U.S. President Donald Trump, after a summit with Japanese Prime Minister Shinzo Abe, demanded Saturday a drastic increase in Korea’s contribution to defense sharing costs next year.

“We are defending wealthy countries. They can well afford to pay us,” Trump said Saturday in a campaign rally at the Resch Center Complex in Green Bay, Wisconsin. “There’s one country, I don’t want to say it, I don’t want to embarrass anybody […] I called the country. I called and said, listen, no good.”

Given the context and Trump’s earlier statements, it was obvious he was referring to South Korea.

“We are losing $4.5 billion. We can’t do this anymore,” Trump said. “He got very upset, angry […] He said, well, we will give you 500 million more, because the budget, you see, had already been set. I said, I want more. We argued. They paid us more than $500 million more for one phone call. I’m not bragging.”

Trump, in a cabinet meeting on Feb. 12, said something very similar.

“South Korea - we defend them and lose a tremendous amount of money,” he said. “South Korea is costing us $5 billion a year. And they pay […] about $500 million […] they agreed to pay, yesterday, $500 million more toward their defense. Five-hundred million, with a couple of phone calls.”

That statement came just a few days after the United States and South Korea signed a one-year agreement on defense costs for 2019. The agreement on Feb. 10 said that South Korea would pay 1.03 trillion won ($888.8 million) for the upkeep of the U.S. Forces Korea (USFK), 8.2 percent more than what it spent last year.

It was the first time Seoul had ever agreed to pay above the 1-trillion-won mark.

Seoul paid around 960.2 billion won in 2018, which was known to be about half the total expense for stationing the USFK, though neither the South nor the United States has explicitly revealed how much Washington was paying for its troops - in other words, both countries roughly paid the same amount.

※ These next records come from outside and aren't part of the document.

Simulation summary

When CsCa$_{4}$As$_{3}$ (#123) is calculated with TPSS (remark: doubtful: it includes the strain energy of another functional's geometry), the ΔE$_{f}$ is -0.99 eV/atom.

When Be$_{2}$Zn$_{3}$S$_{2}$Se$_{3}$ (#160) is calculated with HSE06, the ΔE$_{f}$ is -0.90 eV/atom.

When ScCuGa2 (R-3m) is calculated with HSE06 (remark: doubtful: it includes the strain energy of another functional's geometry), the ΔE$_{f}$ is -0.43 eV/atom.

When MoSi2-type Au2Al (I4/mmm) is calculated with HSE06, the ΔE$_{f}$ is -0.33 eV/atom. Experiment gives Au2Al (γ) a formation enthalpy of -0.3617 eV/atom.

When Rb$_{2}$As$_{2}$Cl$_{3}$F$_{5}$ (#1) is calculated with PET-MAD-S 1.6 (machine-learned potential), the ΔE$_{f}$ is -2.11 eV/atom.

When Mo$_{3}$Pd (#223) is calculated with PBEsol, the ΔE$_{f}$ is 0.06 eV/atom.

When CaPdGa$_{2}$Si (#44) is calculated with mBEEF (remark: doubtful: it includes the strain energy of another functional's geometry), the ΔE$_{f}$ is -0.61 eV/atom.

We ran PBEsol on Ti$_{5}$Zn (#123) and found that its ΔE$_{f}$ is -0.05 eV/atom.

When BaPtZn$_{3}$ (#107) is calculated with HSE06, the ΔE$_{f}$ is -0.45 eV/atom.

We ran LDA on KInO2 (Pna21) and found that its ΔE$_{f}$ is -1.77 eV/atom.

We ran AM05 on MgCdZn$_{3}$Se$_{5}$ (#44) and found that its ΔE$_{f}$ is -0.69 eV/atom.

When V5Cu (Cmmm) is calculated with r2SCAN, the ΔE$_{f}$ is 0.07 eV/atom.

Trump, at his Saturday rally, suggested he will keep asking the country to pay more.

“I said, I understand you have budgets. Next year, which now turns out to be in about two weeks, I said we will call you for much more,” he said. “One phone call, we pick up $500 million. That’s not terrible. We will pick up a lot more.”

Trump’s statement came a day after a summit with Abe at the White House on Friday.

In the meeting Trump agreed to work together on the issue of Japanese nationals abducted by North Korea, according to Abe’s statement to Japanese media.

Trump told Abe that he had discussed the issue with North Korean leader Kim Jong-un during his second summit with Kim in Hanoi, Vietnam, in February, and that he will cooperate with Japan on it, NHK World reported Saturday. The two also discussed ongoing negotiations for a new trade deal and reaffirmed their stances on maintaining sanctions on the North.

There are concerns of a schism between the United States and Japan on one side and Russia, China and North Korea on the other, especially after Russian President Vladimir Putin held his first summit with Kim on Thursday in Vladivostok.

But Trump, in a press briefing at the White House Friday, said he welcomes the latest development.

“I appreciated President Putin’s statement yesterday,” Trump said.

Putin told the press after the meeting that Russia supports a step-by-step process to reach denuclearization of the North.

“He wants to see it done also,” Trump said “I think there’s a lot of excitement for getting a deal done with North Korea.”

Putin held a summit with Chinese President Xi Jinping on Saturday on the sidelines of Beijing’s Belt and Road Forum, which focused on a joint vision toward Eurasian integration. Tass news agency reported that Putin provided a detailed briefing on his meeting with Kim to Xi and discussed the situation on the Korean Peninsula.

Putin noted that Russia and China’s joint initiative for resolving the Korean Peninsula issue is moving into the next stage of normalization of relations among related parties.